B.2. Human ratings overview.

To ensure that the human ratings match our definitions of the categories (Table 1), we analyzed the results (Fig 2B–2D) before training the neural network based metric on the data. One of the goals of the metric, and therefore for the underlying dataset, is that overall ratings, noise and sound quality indeed represent different aspects of the sound samples. A plot of the human ratings for each of those categories, both on the x-axis and the the y-axis (Fig 2B) visualizes the dependence of each category to the others. Examining their dependence shows that high overall scores imply high sound quality and noise ratings. However, high noise scores without high sound quality score (or the other way around) do not imply high overall scores, as desired. High noise ratings (i.e. low amounts of noise present in the samples) also do not imply high sound quality ratings, also as desired.

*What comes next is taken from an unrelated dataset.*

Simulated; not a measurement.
{"formula": "Zr2AgZn2", "space_group": "P4/mbm", "property": "optical response and colour of a metal", "method": {"name": "r²SCAN", "program": "dft", "known_error": "In our tests on 21 metals, its reflectance near 633 nm missed the measured one by 4 percentage points in the median, but by 19 to 28 in copper, TiN and AuAl₂, and in an earlier test by 38 in VN."}, "notes": ["The spectrum is that of independent particles, without local fields or spin–orbit coupling. The free electrons' damping isn't calculated, but taken as 0.1 eV. The transitions between bands are smeared by 0.1 eV, and their lifetimes, which would smooth peaks and dips, are left out.", "A reflectance is a flat surface's at normal incidence, and the colour is that of its mirror reflection in daylight. They and ε are means over polarisations. The film is free-standing and has that mean ε, and the sunlight is AM1.5G. The sphere is far smaller than the wavelength, and a value for a range is a mean over photon energy. The dip is the lowest clear local minimum from 390 to 750 nm, and its place is only rough.", "r²SCAN puts the filled d bands of Ag too high, so any transitions from them begin too low, in a true metal by some tenths of an eV.", "The lowest plasmon is taken as the first energy at which ε₁ rises through zero with an ε₂ under 2, or under 5 if that zero is sharp. The strongest peak of energy loss can lie far higher. Over 8 eV ε₁ often grazes zero, so the plasmon can be many eV wide, and another zero could have counted. Its energy hasn't been tested against measurement."], "values": {"unscreened_plasma_energy_of_free_electrons_eV": 2.85, "least_unscreened_plasma_energy_over_polarisations_eV": 2.36, "polarisation_of_plasmon_and_onset": "along c", "lowest_plasmon_eV": 14.68, "interband_onset_eV": null, "reflectance_percent": {"450 nm": 50, "550 nm": 54, "633 nm": 57, "650 nm": 57}, "permittivity_at_633_nm": {"ε1": -3.9, "ε2": 20}, "dip_in_reflectance": {"wavelength_nm": 430, "reflectance_percent": 47}, "interband_ε2": {"0.5 eV": 40, "0.75 eV": 39, "1 eV": 31, "1.25 eV": 27, "1.5 eV": 28, "2 eV": 19, "3 eV": 12, "5 eV": 6.4}, "plasmonic_quality_−ε1/ε2_at_633_nm": 0.19, "colour_CIELAB": {"L*": 79, "a*": 0, "b*": 5, "C*": 5}, "sunlight_absorbed_by_an_opaque_piece_percent": 43, "daylight_through_a_10_nm_film_percent": 26, "width_of_hyperbolic_range_eV": 0.0, "absorption_of_a_small_sphere_in_water_um2_per_um3": {"400 to 700 nm": 18, "700 to 1350 nm": 5.4}, "mean_interband_ε2_from_800_to_2500_nm": 32}, "structure": {"cell": {"a": 6.764, "c": 4.006}, "sites": [["Zr", "4g", 0.1693, 0.6693, 0], ["Ag", "2b", 0, 0, 0.5], ["Zn", "4h", 0.3695, 0.8695, 0.5]], "relaxed_in": "r²SCAN", "starting_structure": "a calculated one from the Alexandria database"}, "ground_state": {"method": "r²SCAN", "program": "dft", "energy_above_hull_meV_per_atom": 38, "magnetic_order": "none"}, "notes_on_the_results": {"notes": ["The free electrons' plasma energy is 2.85 eV (2.4 across c and 3.6 along c). The plasmon is given for light polarised along c, where the crystal conducts best. That polarisation's ε₁ first rises through zero at 1.54 eV, but with an ε₂ of 14 that is too damped to count as a plasmon. The lowest zero that is sharp, or has little loss, is the plasmon at 14.68 eV.", "Up to 8 eV, the mean ε₂ of the transitions between bands has local peaks of 9.5 at 4.0 eV and 10 at 6.3 eV. For light polarised along c, the ε₂ of the transitions between bands is already over 1 at 0.3 eV, the lowest energy that is looked at, so no onset is given. A clear window, in which it stays under 1 just above the plasmon, is looked for only where the plasmon lies under 5 eV.", "At 633 nm, by axis, ε is −8.9 + 23i across c and 6.0 + 14i along c. Depending on the polarisation, it reflects 64% across c and 43% along c, a contrast of 21 points.", "Between 0.5 and 5 eV, a small sphere of it in water absorbs with its most prominent peak at 3.46 eV, where its cross-section for each volume is 46 μm² per μm³ and ε is −2.2 + 6.1i for the polarisation that absorbs most. The sphere's plasmon needs ε₁ near −3.5 and a small ε₂.", "From 4.38 eV to 5.50 eV, ε₁ is negative for one polarisation and positive for another, and that is the widest of several such stretches. But to count as hyperbolic it has to be larger in size than ε₂ in both, and no such range is 0.05 eV wide. Within that stretch it comes nearest at 4.81 eV, where ε is 1.6 + 5.6i across c and −2.0 + 6.9i along c."]}, "run_times": {"this_property": ["r²SCAN single point with independent-particle optics (10 atoms, 350 k-points, 175-point k-mesh for the optics, 142 bands, k·p interpolation between the k-points): 69 s on 4 vCPUs (AMD EPYC)."]}}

To further analyze how well the three rating categories are represented by the human ratings, we utilized the Speech-Noise-Distortion set, which contains 1) clean speech samples, 2) samples with noise but no distortions, 3) samples with no noise but distortions/artifacts. As the basic requirement, high quality sound samples should be consistently rated highly, which is confirmed by the ratings (Fig 2C, left). Almost all ratings of the clean speech samples are between 4.0 and 5.0, with most ratings being at 5.0, which is especially pronounced for the noise category, as desired. The noisy samples (Fig 2C, middle) have the lowest ratings in noise and overall, with a flatter distribution for sound quality. We would have expected/desired a slightly higher tilt towards higher sound quality ratings, as the sound quality is (according to definition) not impacted by noise. Analyzing the distorted samples (Fig 2C, right), they have low scores in the sound quality and overall category, while maintaining high scores on the noise category. This confirms that the sound quality category contains information that is distinct from the noise category, while still impacting the overall category (but not solely determining it).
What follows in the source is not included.